Arteris has added feedback loops so that physical implementation tools from Cadence and Synopsys can create better placement for these interconnect IP blocks. It is axiomatic that better communication between front end and back end design teams will improve design results and reduce unnecessary iterations. PIANO 2.0 help facilitate front to back dataflow in a systematic fashion.
Arteris provides some benchmark results to support the effectiveness of PIANO 2.0. In their first example, they provide data on a design with no pipeline stages starting with Design Compiler and only using wireload models that is forecast to require 385K sq microns. Taking this same non-piplelined design to DC Topological, it fails timing by 1.26ns and the interconnect IP area has grown to 830K sq microns. To make this meet timing with manual pipeline additions, the interconnect IP area grows to 1,008K sq microns. Instead, by using PIANO 2.0 the design meets timing with an interconnect IP area of 806K sq microns. This result also saves 46nW over the manually pipelined case.
In another example Arteris provides, they compare manual pipeline insertion with Auto Pipeline in PIANO 2.0. There was an 11% reduction in interconnect IP area, from 1.77M sq microns to 1.58M sq microns. The process for pipeline insertion went down from 45 days to 1.5 days as well. This 28nm design has 20 power domains, 10 clocks running between 100 and 400 MHz and 160 NoC NIU sockets.

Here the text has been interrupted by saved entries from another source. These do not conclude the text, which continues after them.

Estimates, from a fitted model

Columns: ML-estimated c lattice parameter [Å]; ML-estimated volume per atom [Å³]; ML-estimated bulk modulus [gigapascals]; ML-estimated point of fusion [kelvins]; ML-estimated shear modulus [GPa]
tetragonal Er2Be2SiS7 (P-421m) 5.53 19.01 76 1530 38.0
tetragonal Li2La2Sn3O10 (I4/mmm) 15.76 12.60 139 1916 73
hexagonal SrAuGe (P63/mmc) 10.02 24.5 64 1287 28.9
shandite-type Pd3Pb2S2 13.98 20.2 66 1030 21.4
NdCo4Sb (P6/mmm) 4.961 15.42 120 1508 47.0
tetragonal Cu2Os0.97Ir0.03Cl4O2 (I4/mmm) 10.62 19.49 26.4 679 14.3
tetragonal As2S2O3 (I-4c2) 6.80 18.83 13.3 450 9.3
tetragonal Co4Ge10Sc5 (P4/mbm) 4.789 16.22 116 1368 57
PrMgTeO (P4/nmm) 11.74 21.7 65 1790 34.9
hexagonal In1.824Ga0.076Mo6Se6 (P63/m) 5.07 22.0 37.0 1242 19.8
hexagonal SrNi6Bi6 (P6/mmm) 5.90 20.3 78 1096 31.0
tetragonal Sr2AsO3F (P4/nmm) 10.22 16.57 59 1434 29.5
tetragonal SrSmFeCuS5 (P4mm) 8.30 20.9 61 1283 29.1
tetragonal Ir0.14Cr0.86O2 (P42/mnm) 4.309 9.75 243 1752 100
tetragonal Mg2TeSe (P4/nmm) 10.21 29.1 45.7 1530 14.3
TbGaGe (I41md) 10.35 20.4 82 1465 46.8
tetragonal K0.7Li2Ta3Eu1.3O10 (I4/mmm) 20.99 12.48 120 1747 76
tetragonal Sb2AuO5 (P4/ncc) 10.92 13.44 106 1278 52
rhombohedral Ba4TiRu3O12 (R-3m) 26.83 13.59 134 1734 47.3
tetragonal CeLu2Si2C (P4/mmm) 6.90 20.4 94 1958 56
tetragonal Mo4.8Fe0.2Si3 (I4/mcm) 5.10 14.13 245 2286 123
rhombohedral CeO12Sc3Y4 (R32) 11.08 13.10 165 2358 77
tetragonal ZrSi2Ru2 (I4/mmm) 9.47 15.10 189 2303 98
hexagonal Ce3Ga1.52In0.08Fe0.1S7 (P63) 7.74 23.3 64 1639 27.0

Arteris is including endorsements from several major customers and EDA vendors in their product announcement. Among them is Horst Rieger Manager at the Design Services Group in Renasas and Dr. Antun Domic, CTO at Synopsys. Also, Senior Analyst Mike Delmer with the Linley group commented on the technology in the Arteris press release on PIANO 2.0.
Arteris PIANO 2.0 offers an effective solution for getting rapidly to timing closure with all the added benefits of an NoC architecture. This is not an incremental improvement either. It dramatically improves area, congestion, power and timing. Given that it works for coherent and non-coherent interconnect, it should be widely applicable to almost any design at 28nm or below.